* [EXERCISE 1]:
Using the message on cross-thread ordering, answer the following:
(a) When was the quoted original message sent?
(b) In Example 1, what value does thread T2 assign to y?
(c) Under which subject line was the quoted original message sent?
* [EXERCISE 2]: According to the message on cross-thread ordering, why does Java rule out r1 == 3 and r2 == 1 for volatiles? Explain in one to three sentences.

* [EXCERPT PROVIDED]:
·····
[cpp-threads] Examples of cross-thread ordering

Tue Jul 11 01:43:45 BST 2006

> -----Original Message-----
> From: cpp-threads-bounces at decadentplace.org.uk 
> [mailto:cpp-threads-bounces at decadentplace.org.uk] On Behalf 
> Of Jeremy Manson
> Sent: Monday, July 10, 2006 3:39 PM
> To: C++ threads standardisation
> Subject: Re: [cpp-threads] Examples of cross-thread ordering
> 
> 
> Hi Herb,
> 
> Herb Sutter wrote:
> 
> > Example 1:
> > 
> >   // thread T1
> >   x = 1;	// a
> >   y = 2;	// b
> >   r1 = y;	// c
> > 
> >   // thread T2
> >   y = 3;	// d
> >   x = 4;	// e
> >   r2 = x;	// f
> > 
> > It is possible to have r1 == 3 and r2 == 1? How is the 
> answer derived 
> > from applying the rules in the Java and draft C++ memory models?
> 
> Java doesn't allow this result for volatiles.  All accesses 
> to volatiles need to be in a single, total order, where each 
> read returns the last write to that variable (i.e., 
> sequentially consistent).  This is not such a result.
·····
* [DATA EXCERPTS]:
Computed values

According to HSE06, Eu4H9 (europium hydride) (I4/mmm) has a density of 5.78 g/cm^3 and a decomposition energy (negative if stable) of 64 meV per atom.
According to r²SCAN, ZnIn2O4 (zinc indium oxide) (P4_122) has a density of 6.75 g/cm^3, a decomposition energy (negative if stable) of 60 meV per atom and an atomization energy per atom of 4.25 eV atom⁻¹.
At the r2SCAN+rVV10 level, PbInTe2 (lead indium telluride) (R-3m) shows a density of 7.53 g/cm^3, a decomposition energy (negative if stable) of 59 meV per atom, an atomization energy per atom of 3.07 eV atom⁻¹ and an electronic DOS g(EF) of 0.43 per eV per atom.
According to r²SCAN, BaTa2O6 (barium tantalum oxide) (Pbam) has a density of 7.93 g/cm^3, a decomposition energy (negative if stable) of -47 meV per atom and an atomization energy per atom of 7.17 eV atom⁻¹. In experiments on BaTa2O6 (hexagonal, P6/mmm), the density is 7.65 g/cm³ (experimental density).
According to r²SCAN, Ca3Nb3B12F (P-62m) (non-spin-polarized) has a density of 4.55 g/cm^3, an atomization energy per atom of 5.94 eV atom⁻¹ and an electronic DOS g(EF) of 0.325 per eV per atom.
According to r²SCAN, LaCrO3 (R-3c) has a density of 6.78 g/cm^3, a decomposition energy (negative if stable) of -126 meV per atom and an atomization energy per atom of 6.37 eV atom⁻¹. Experimentally, LaCrO3 (perovskite, Pnma) has a density of 6.74 g/cm³.
According to r2SCAN+rVV10, Rb3Sb2Cl9 (Pnma) has a density of 3.19 g/cm^3, a decomposition energy (negative if stable) of 8 meV per atom and an atomization energy per atom of 3.07 eV atom⁻¹.
According to r²SCAN, Ag2MgGeS4 (I-4) has a density of 4.10 g/cm^3, a decomposition energy (negative if stable) of 2 meV per atom and an atomization energy per atom of 3.53 eV atom⁻¹.
According to r2SCANh, Ti15TaS32 (titanium tantalum sulfide) (R-3m) has a density of 3.39 g/cm^3 and a decomposition energy (negative if stable) of 14 meV per atom.
According to r²SCAN, SiSeS (P21/c) has a density of 2.87 g/cm^3, a decomposition energy (negative if stable) of 8 meV per atom and an atomization energy per atom of 4.02 eV atom⁻¹. In the lab, SiSeS (phase not stated) shows a density of 2.63 g/cm³ (orthorhombic, shock-synthesised).
According to r²SCAN, PuNi2Ga (Pmma) has a density of 11.04 g/cm^3, a decomposition energy (negative if stable) of 1 meV per atom, an atomization energy per atom of 4.28 eV atom⁻¹ and an electronic DOS g(EF) of 0.61 per eV per atom.
According to r2SCAN+D4, Nb3Te2 (I4/mmm) has a density of 7.78 g/cm^3, a decomposition energy (negative if stable) of 2 meV per atom and an electronic DOS g(EF) of 0.51 per eV per atom.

Calculated properties

the study of adsorption in HSE06 (starting from r2SCAN+rVV10's structures) run on LiTeBr4 (space group P-1), (101) face, slab: large finished: adsorption energy E_ads of CO calculated with the HSE06 hybrid functional = -0.21 eV
r2SCAN+rVV10 run on ordered CdSn0.5Si0.5P2 (space group I-4), (121) face finished: surface energy γ = 0.95 J/m^2
the study of adsorption in HSE06+D4 (starting from r2SCAN+rVV10's structures) run on sulvanite-type copper tantalum telluride, (100) face finished: oxygen adsorption energy E_ads at the HSE06-D4 level = 1.32 eV, sulfur adsorption energy E_ads at the HSE06-D4 level = 0.39 eV, HSE06-D4 adsorption energy of O relative to that of S = 0.927 eV
G₀W₀@r2SCAN run on ordered ZnSe0.5S0.5 (space group P-4m2) finished: theoretical E_g^QP (G₀W₀) = 3.13 eV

[r2SCAN meta-GGA] bixbyite In2O3, tantalum atom occupying an indium lattice site, on the 24d site with 6 O neighbours at a mean 2.19 Å: Bader charge of the Ta atom (defect charge +2) = 3.01 e
[r2SCAN+rVV10] 2H-MoS2 [P6_3/mmc, no. 194], interstitial tantalum: Bader charge of the Ta atom (defect charge +3) = 1.86 e, Bader charge of the Ta atom (defect charge +2) = 1.65 e
[r2SCAN meta-GGA] HfZrO4 [Cmmm], interstitial Ta: Bader charge of the Ta atom (defect charge +5) = 2.96 e, Bader charge of the Ta atom (defect charge +3) = 2.33 e, Bader charge of the Ta atom (defect charge +2) = 1.95 e, Bader charge of the Ta atom (defect charge +1) = 1.61 e, Bader charge of the Ta atom (defect charge 0) = 1.29 e, Bader charge of the Ta atom (defect charge -1) = 1.05 e
[r2SCAN meta-GGA] Cu2O [Pn-3m, no. 224], tantalum atom occupying a copper lattice site: Bader charge of the Ta atom (defect charge +3) = 2.01 e, Bader charge of the Ta atom (defect charge 0) = 1.61 e, Bader charge of the Ta atom (defect charge -1) = 1.69 e, Bader charge of the Ta atom (defect charge -2) = 1.80 e
[r2SCAN meta-GGA] CuAu-ordered GaAlAs2, tantalum atom occupying a gallium lattice site, an ordered alloy: Bader charge of the Ta atom (defect charge +2) = 1.59 e, Bader charge of the Ta atom (defect charge +1) = 1.47 e, Bader charge of the Ta atom (defect charge 0) = 1.29 e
·····
* [EXERCISE ANSWER 1]:
(a) Monday, July 10, 2006 3:39 PM
(b) 3
(c) Re: [cpp-threads] Examples of cross-thread ordering

* [EXERCISE ANSWER 2]: All accesses to volatiles need to be in a single, total order in which each read returns the last write to that variable, meaning they are sequentially consistent. Having r1 == 3 and r2 == 1 is not such a result.